With that cheering thought, he went home by way of a cook shop, picking up Fred’s favorite pork and potato pie, in the hopes of enticing his brother to speak to him again. He even purchased two plump little bundles of plum duff from a street seller near his rooms. Someone must be his friend again, even if it took a bribe.

According to the Great British Puddings website, “plum duff is a variant of the traditional Christmas pudding.” How appropriate for Charles to bring it home to Fred. Victorian London was not a safe milieu, particularly in the less affluent areas—Charles is always on the lookout for thieves and pickpockets. If scoundrels didn’t get you, the horrid London weather might. Consider Charles’s mid-afternoon walk:

He heard church bells pealing three o’clock while he walked through the streets on his way to the newspaper office. It had gone full dark by the time he reached it, dodging figures in the fog. He would not have known if he passed living, breathing people or shades in the brownish muck. Inside, he coughed in hacking Londoner fashion as he tossed his coat over his chair.

Like Dickens’s descriptions of London at Christmastime, Heather Redmond makes you feel London’s gloomy atmosphere inside your bones.
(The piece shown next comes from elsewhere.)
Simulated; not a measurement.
{"formula": "Ca3Ni2Ge4", "space_group": "C2/m", "property": "orbital make-up of the electronic states", "method": {"name": "r²SCAN, with Löwdin's projections of the states", "program": "our DFT code", "known_error": "In our tests on 61 crystals, our DFT code and VASP agreed within 0.05 eV on a centre and 1 point on a share nine times in ten, but another choice of orbitals often changes a share by 10 to 60% of itself, and typically moves a centre by 0.1 eV, or by 0.3 for an early metal's d and 0.7 for a metal's p."}, "notes": ["Our DFT code projects the states on free atoms' orbitals, made orthogonal by Löwdin's method, and our own script averages over energy, so counts and shares are approximate.", "A shell's centre is the mean energy of the middle 80% of its filled states, over all its element's atoms, and its marks are the means around their 10% and 90% points. Its count includes its share of the bonds, so a formally empty shell has one too.", "Energies are from the Fermi level, and states are counted down to −12 eV, or −17 for Ge 4s and Ge 4p. A shell may have gaps between its marks, so its centre is a mean and needn't be a level. Weight in a distant band can pull a mark far out, and the centre too.", "Densities of states are of both spins, and are converged to about 5%, except beside narrow peaks and in dips. Those at the Fermi level are averaged over about 0.1 eV, so beside a steep edge they take in its tail.", "The rest of the states lies in shells that aren't named, such as most elements' outer s, or in no orbital, as between the atoms. Most metals' empty p shells aren't projected on, so their neighbours' counts and shares take in part of that weight.", "The empty d shell of Ca is projected on for the shares, and not for the counts.", "The d shell of Ca is wide enough to take in part of the neighbours' states, so its weight at the Fermi level can be too high."], "structure": {"cell": {"a": 11.349, "b": 3.958, "c": 8.417, "beta": 97.93}, "sites": [["Ca", "2a", 0, 0, 0], ["Ca", "4i", 0.335, 0, 0.3394], ["Ni", "4i", 0.3908, 0, 0.7212], ["Ge", "4i", 0.0573, 0, 0.3818], ["Ge", "4i", 0.2839, 0, 0.9307]], "relaxed_in": "r²SCAN", "starting_structure": "a calculated one from the Alexandria database"}, "values": {"filled_shells": {"Ni 3d": {"electrons_per_atom": 9.0, "centre_eV": -1.78, "lower_mark_eV": -2.9, "upper_mark_eV": -0.8}, "Ge 4s": {"electrons_per_atom": 1.5, "centre_eV": -8.67, "lower_mark_eV": -10.8, "upper_mark_eV": -4.3}, "Ge 4p": {"electrons_per_atom": 3.4, "centre_eV": -2.66, "lower_mark_eV": -5.9, "upper_mark_eV": -0.6}}, "states_at_the_fermi_level_per_eV_per_atom": 0.39, "mean_states_per_eV_per_atom_in_ranges_from_the_fermi_level": {"−1.5 to 0 eV": 0.79, "−0.3 to 0 eV": 0.46, "0 to 0.3 eV": 0.42, "0 to 1.5 eV": 0.36}, "shares_at_the_fermi_level_percent": {"Ge 4p": 40, "Ni 3d": 28, "Ca 3d": 22, "Ge 4s": 3, "the rest": 7}, "states_at_the_fermi_level_per_eV_per_atom_of_its_element": {"Ca 3d": 0.26, "Ni 3d": 0.5, "Ge 4s": 0.023, "Ge 4p": 0.35}}, "ground_state": {"method": "r²SCAN", "program": "our DFT code", "energy_above_hull_meV_per_atom": 48, "magnetic_order": "none"}, "notes_on_the_results": {"notes": ["Within 1.5 eV of the Fermi level the density of states, per eV and atom and averaged over about 0.1 eV, is highest (2.40) at the lower end of that range. Within 1.5 eV of the Fermi level it is lowest (0.25) at +0.90 eV.", "The remaining notes are on the crystal's structure and ground state.", "Another structure of this formula, one from Alexandria in space group C2/m too but with its atoms arranged differently, lies 8 meV per atom below the crystal."]}, "run_times": {"this_property": ["Our DFT code, r²SCAN single point with density of states, 2 runs (9 atoms, 500 k-points, 2,592-point k-mesh for the density of states): 63 s to 1.8 min each on 16 vCPUs (Intel Xeon).", "Of these, the runs added for the analysis of the shells (methods run: r²SCAN) used 29 vCPU-minutes.", "Of these, the runs added for the analysis of the Fermi level (methods run: r²SCAN) used 17 vCPU-minutes.", "A calculation may also rest on runs that weren't added for it."]}}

It’s no wonder Dickens wanted to write a book full of roaring fires and tables groaning with festive fare, a tale to cheer the public during a bleak time of year. 

Readers who are knowledgeable about Dickens’s personal history will enjoy Redmond’s skillful weaving of his life into the plot. As an accompaniment to A Christmas Carol Murder, consider watching The Man Who Invented Christmas, a biographical film that takes A Christmas Carol from an idea to a cherished Christmas story.  There’s some dark intertwined with the glow of Christmas candlelight, subtle indicators that foreshadow potential issues in Charles’s and Kate’s marriage. 

A Christmas Carol Murder is thought-provoking and surprising: I foresee many a re-read of A Christmas Carol in its aftermath.